We work only with friends. If we know the owners and we can count on them, we’re much more comfortable looking into these kinds of projects. The Le Cirque name, we guarantee by overseeing the operation. Our guarantee to our customers is that they’ll have a Maccioni experience whenever they’re in our restaurants. It’s the advantage of working in a family: one of us can disappear and the rest will hold down the fort at home.
My brother went out for a month to our restaurant in the Leela New Delhi in India, I’m due to go after the holidays. If we can’t walk to it, we’ll fly to it, and if we can’t fly to it, we won’t do it.
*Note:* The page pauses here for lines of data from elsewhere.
Within DFT (r2SCAN), the Mössbauer hyperfine parameters of 121Sb in Cr3 Cu2 S8 Sb1 [R-3m, no. 166] is found to have an isomer shift against InSb (Sb) of 0.20 mm/s, a quadrupole coupling (Sb) of -0.12 mm/s, a field gradient Vzz (Sb) of 0.28 ×10²¹ V/m² and a field gradient's asymmetry (Sb) of 0.00.
The 121Sb Mössbauer spectrum of Ba2Sb [I4/mmm] was studied in r²SCAN+rVV10, where its isomer shift against InSb (Sb) equals 1.21 mm/s, its quadrupole coupling (Sb) equals 1.20 mm/s, its field gradient Vzz (Sb) equals -2.74 ×10²¹ V/m² and its field gradient's asymmetry (Sb) equals 0.00.
Within DFT (r2SCAN), the Mössbauer hyperfine parameters of 121Sb in Ac1 Au1 H1 Sb1 [P3m1, no. 156] is found to have an isomer shift against InSb (Sb) of 1.48 mm/s, a quadrupole coupling (Sb) of 6.31 mm/s, a field gradient Vzz (Sb) of -14.4 ×10²¹ V/m² and a field gradient's asymmetry (Sb) of 0.00.
The Mössbauer hyperfine parameters of 121Sb in Fe6 Sb1 Sc12 [Im-3, no. 204] was studied in DFT (r2SCAN), where its isomer shift against InSb (Sb) equals 1.95 mm/s and its quadrupole coupling (Sb) equals 0.00 mm/s.
Within DFT (r2SCAN), the Mössbauer hyperfine parameters of 121Sb in Sb2 Si2 Tm5 [Cmce, no. 64] is found to have an isomer shift against InSb (Sb) of 1.51 mm/s, a quadrupole coupling (Sb) of 1.30 mm/s, a field gradient Vzz (Sb) of -2.96 ×10²¹ V/m² and a field gradient's asymmetry (Sb) of 0.74.
Within DFT (r2SCAN), the Mössbauer hyperfine parameters of 121Sb in Ba1 Co2 F8 Sb1 [P-1, no. 2] is found to have an isomer shift against InSb (Sb) of -12.60 mm/s, a quadrupole coupling (Sb) of 2.88 mm/s, a field gradient Vzz (Sb) of -6.57 ×10²¹ V/m² and a field gradient's asymmetry (Sb) of 0.48.
Within r²SCAN+rVV10, the 121Sb Mössbauer spectrum of Sr2BiSbSe5 [Cmc21] is found to have an isomer shift against InSb (Sb) of -7.15 mm/s, a quadrupole coupling (Sb) of 3.22 mm/s, a field gradient Vzz (Sb) of -7.33 ×10²¹ V/m² and a field gradient's asymmetry (Sb) of 0.16.
Within r²SCAN+rVV10, the Mössbauer hyperfine parameters of 121Sb in Sb1 Se2 Te1 Y4 [P2/m, no. 10] is found to have an isomer shift against InSb (Sb) of 1.73 mm/s, a quadrupole coupling (Sb) of 0.54 mm/s, a field gradient Vzz (Sb) of -1.22 ×10²¹ V/m² and a field gradient's asymmetry (Sb) of 0.61.
The Mössbauer hyperfine parameters of 121Sb in B2 Nb5 Sb1 [I4/mcm, no. 140] was studied in DFT (r2SCAN), where its isomer shift against InSb (Sb) equals 2.79 mm/s, its quadrupole coupling (Sb) equals -3.69 mm/s, its field gradient Vzz (Sb) equals 8.42 ×10²¹ V/m² and its field gradient's asymmetry (Sb) equals 0.00.
The 121Sb Mössbauer spectrum of La2AuSb [Cmcm] was studied in r²SCAN+rVV10, where its isomer shift against InSb (Sb) equals 0.96 mm/s, its quadrupole coupling (Sb) equals -0.56 mm/s, its field gradient Vzz (Sb) equals 1.27 ×10²¹ V/m² and its field gradient's asymmetry (Sb) equals 0.47.
Within r²SCAN+rVV10, the Mössbauer hyperfine parameters of 121Sb in La1 Sb2 Te6 Tl3 [C2/m, no. 12] is found to have an isomer shift against InSb (Sb) of -6.77 mm/s, a quadrupole coupling (Sb) of 1.32 mm/s, a field gradient Vzz (Sb) of -3.01 ×10²¹ V/m² and a field gradient's asymmetry (Sb) of 0.28.
The Mössbauer hyperfine parameters of 121Sb in Ni1 Sb1 V6 [Pm-3, no. 200] was studied in DFT (r2SCAN), where its isomer shift against InSb (Sb) equals 3.26 mm/s and its quadrupole coupling (Sb) equals 0.00 mm/s.
Within r²SCAN+rVV10, the Mössbauer hyperfine parameters of 121Sb in Ca4 Sb1 Te3 [Pm-3m, no. 221] is found to have an isomer shift against InSb (Sb) of 0.55 mm/s and a quadrupole coupling (Sb) of 0.00 mm/s.
The Mössbauer hyperfine parameters of 121Sb in In1 Pd2 Sb1 [P-6m2, no. 187] was studied in DFT (r2SCAN), where its isomer shift against InSb (Sb) equals -0.26 mm/s, its quadrupole coupling (Sb) equals -1.75 mm/s, its field gradient Vzz (Sb) equals 4.00 ×10²¹ V/m² and its field gradient's asymmetry (Sb) equals 0.00.
Within DFT (r2SCAN), the 121Sb Mössbauer spectrum of ScRuRhSb [F-43m] is found to have an isomer shift against InSb (Sb) of 3.39 mm/s and a quadrupole coupling (Sb) of 0.00 mm/s.
Within r²SCAN+rVV10, the Mössbauer hyperfine parameters of 121Sb in I6 Sb1 Sr1 Tl1 [P312, no. 149] is found to have an isomer shift against InSb (Sb) of -8.45 mm/s, a quadrupole coupling (Sb) of 0.01 mm/s, a field gradient Vzz (Sb) of -0.016 ×10²¹ V/m² and a field gradient's asymmetry (Sb) of 0.00.
The 121Sb Mössbauer spectrum of La2Au4Ga3Sb [P-4m2] was studied in DFT (r2SCAN), where its isomer shift against InSb (Sb) equals -0.42 mm/s, its quadrupole coupling (Sb) equals 4.36 mm/s, its field gradient Vzz (Sb) equals -9.95 ×10²¹ V/m² and its field gradient's asymmetry (Sb) equals 0.00.
Within r²SCAN+rVV10, the Mössbauer hyperfine parameters of 121Sb in Bi1 Sb1 Sr2 Zn1 [Cmc21, no. 36] is found to have an isomer shift against InSb (Sb) of 1.06 mm/s, a quadrupole coupling (Sb) of 7.84 mm/s, a field gradient Vzz (Sb) of 17.9 ×10²¹ V/m² and a field gradient's asymmetry (Sb) of 0.99.
Within DFT (r2SCAN), the Mössbauer hyperfine parameters of 121Sb in Ni3 Pt4 Sb1 [I4/mmm, no. 139] is found to have an isomer shift against InSb (Sb) of 1.93 mm/s, a quadrupole coupling (Sb) of 0.52 mm/s, a field gradient Vzz (Sb) of -1.18 ×10²¹ V/m² and a field gradient's asymmetry (Sb) of 0.00.
Within DFT (r2SCAN), the Mössbauer hyperfine parameters of 121Sb in B1 Ba1 O4 Sb1 [Pnma, no. 62] is found to have an isomer shift against InSb (Sb) of -3.03 mm/s, a quadrupole coupling (Sb) of 21.44 mm/s, a field gradient Vzz (Sb) of -48.9 ×10²¹ V/m² and a field gradient's asymmetry (Sb) of 0.35.
Within DFT (r2SCAN), the Mössbauer hyperfine parameters of 121Sb in Cu5 Rh6 Sb1 [Cmmm, no. 65] is found to have an isomer shift against InSb (Sb) of 3.18 mm/s, a quadrupole coupling (Sb) of 1.22 mm/s, a field gradient Vzz (Sb) of -2.79 ×10²¹ V/m² and a field gradient's asymmetry (Sb) of 0.52.
Within r²SCAN+rVV10, the Mössbauer hyperfine parameters of 121Sb in Bi2 Na3 Sb1 Sr3 [P-62m, no. 189] is found to have an isomer shift against InSb (Sb) of 1.34 mm/s, a quadrupole coupling (Sb) of 3.05 mm/s, a field gradient Vzz (Sb) of -6.96 ×10²¹ V/m² and a field gradient's asymmetry (Sb) of 0.00.
The Mössbauer hyperfine parameters of 121Sb in Ga1 Sb1 Sr2 Te5 [Cmc21, no. 36] was studied in r²SCAN+rVV10, where its isomer shift against InSb (Sb) equals -6.56 mm/s, its quadrupole coupling (Sb) equals 2.81 mm/s, its field gradient Vzz (Sb) equals -6.40 ×10²¹ V/m² and its field gradient's asymmetry (Sb) equals 0.17.
The Mössbauer hyperfine parameters of 121Sb in Li3 Mg2 S6 Sb1 [C2/m, no. 12] was studied in DFT (r2SCAN), where its isomer shift against InSb (Sb) equals 3.10 mm/s, its quadrupole coupling (Sb) equals -0.34 mm/s, its field gradient Vzz (Sb) equals 0.78 ×10²¹ V/m² and its field gradient's asymmetry (Sb) equals 0.27.
The Mössbauer hyperfine parameters of 121Sb in As1 Ca2 O1 Sb1 Sr2 [I4mm, no. 107] was studied in r²SCAN+rVV10, where its isomer shift against InSb (Sb) equals 1.83 mm/s, its quadrupole coupling (Sb) equals -0.29 mm/s, its field gradient Vzz (Sb) equals 0.66 ×10²¹ V/m² and its field gradient's asymmetry (Sb) equals 0.00.
Within DFT (r2SCAN), the Mössbauer hyperfine parameters of 121Sb in Ce1 Mo2 O9 Sb1 [C2/c, no. 15] is found to have an isomer shift against InSb (Sb) of -3.81 mm/s, a quadrupole coupling (Sb) of 17.51 mm/s, a field gradient Vzz (Sb) of -39.9 ×10²¹ V/m² and a field gradient's asymmetry (Sb) of 0.06.
Within DFT (r2SCAN), the Mössbauer hyperfine parameters of 121Sb in Ga3 O14 Sb1 Si2 Sr3 [P321, no. 150] is found to have an isomer shift against InSb (Sb) of 8.39 mm/s, a quadrupole coupling (Sb) of 1.63 mm/s, a field gradient Vzz (Sb) of -3.71 ×10²¹ V/m² and a field gradient's asymmetry (Sb) of 0.00.
Within DFT (r2SCAN), the 121Sb Mössbauer spectrum of BaMgSbF7 [P21/c] is found to have an isomer shift against InSb (Sb) of -8.76 mm/s, a quadrupole coupling (Sb) of 8.66 mm/s, a field gradient Vzz (Sb) of -19.8 ×10²¹ V/m² and a field gradient's asymmetry (Sb) of 0.11.
The Mössbauer hyperfine parameters of 121Sb in Heusler Fe2TiSb was studied in DFT (r2SCAN), where its isomer shift against InSb (Sb) equals 4.23 mm/s, its quadrupole coupling (Sb) equals 0.54 mm/s, its field gradient Vzz (Sb) equals -1.23 ×10²¹ V/m² and its field gradient's asymmetry (Sb) equals 0.00.
Within DFT (r2SCAN), the Mössbauer hyperfine parameters of 121Sb in aurostibite (gold diantimonide) is found to have an isomer shift against InSb (Sb) of -2.18 mm/s, a quadrupole coupling (Sb) of 1.15 mm/s, a field gradient Vzz (Sb) of -2.62 ×10²¹ V/m² and a field gradient's asymmetry (Sb) of 0.00.
The Mössbauer hyperfine parameters of 121Sb in Cu1 Sb1 Se4 Zn2 [I-42m, no. 121] was studied in r²SCAN+rVV10, where its isomer shift against InSb (Sb) equals -8.02 mm/s, its quadrupole coupling (Sb) equals 2.35 mm/s, its field gradient Vzz (Sb) equals -5.37 ×10²¹ V/m² and its field gradient's asymmetry (Sb) equals 0.00.
The Mössbauer hyperfine parameters of 121Sb in ordered Cs2KSb0.5As0.5 [P-6m2, no. 187] was studied in r²SCAN+rVV10, where its isomer shift against InSb (Sb) equals 0.94 mm/s, its quadrupole coupling (Sb) equals -1.14 mm/s, its field gradient Vzz (Sb) equals 2.59 ×10²¹ V/m² and its field gradient's asymmetry (Sb) equals 0.00.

We have a friendship with the Nayyar family, they’re similar to the Forbes family here in the United States. They have wonderful goodwill, a true respect for the business world and the Indian population. They’re frequent guests of ours and they know our restaurants, and we work with Kempinski, so when we had the chance to work together in India, which is a blossoming market. I think of it like Las Vegas, where we were the first big restaurant (aside from Spago)—we were the first to the gold rush. If my father does it, because he’s so cautious, then lots of people will follow.
How do those Le Cirque signature dishes translate around the world?
Where we’re located in New Delhi, it’s a governmental-political kind of neighborhood, and we get a lot of that clientele. We realized quickly that the French palate wasn’t something the Indian population liked so much, and they preferred Italian, which was not a problem for us, so we focused on the Italian preparations we’ve always offered. The pastas are the most popular by far, and they really love fish preparations. Our chef is an Italian national, born in Italy but of Indian descent, Mickey Bhoti, and he’s just perfectly in line with what we do over there—lobster risotto, not just white-sauce-red-sauce kind of cuisine. They do traditional crudo, with extra-virgin olive oil instead of wasabi, fish carpaccio, things like that.
What about the design signatures? Are they standard from restaurant to restaurant?
A lot of people say oh, we’re going to Le Cirque, so they’re looking for lions and tigers on the ceiling. My father coined the name when he was a waiter at Maxime’s in Paris. All the people pushing out of the doorway in furs and evening gowns, shoving each other to get up to the host, it was a circus in there; that’s where the name comes from. He was talking about that experience of excitement and dynamism, which is what he liked about it. We design in partnership with the venues, but Adam Tihany, who is our architect of choice, has built all our restaurants except the original in 1974, and the locations in the Dominican Republic and India, because in India they already had a design theme that was prevalent throughout the hotel. Our accents and themes were incorporated, though, and he provided drawings of our other restaurants. We try to keep a common theme, but it has to be an elegant restaurant that is flattering to the ladies, and a space that is appropriate for celebration.
How would you characterize the overall feel of the restaurant? What does it add to the hotels and cities you choose?
The energy and quality and traditions are what set us apart. I don’t mean a stodgy waiter with a greased mustache, but the standards and food traditions have stood us well in New York’s tough market, which is a unique experience to diners elsewhere. Not being a chef-driven restaurant, I believe our offering of the total experience is what we bring to the table. There are better chefs than ours, but ours are keyed into the dining experience, and our customers come back because of the atmosphere. They can entertain here, we can offer them everything food-wise, as well as the host—an order off the menu, a special request—we’ll never say no. Over four decades you get a feel for your customers, and you want them to be regulars. You have to make them feel like they’re at home—if we have it in the fridge, we’ll cook it for you. They’re elegant but also comfortable.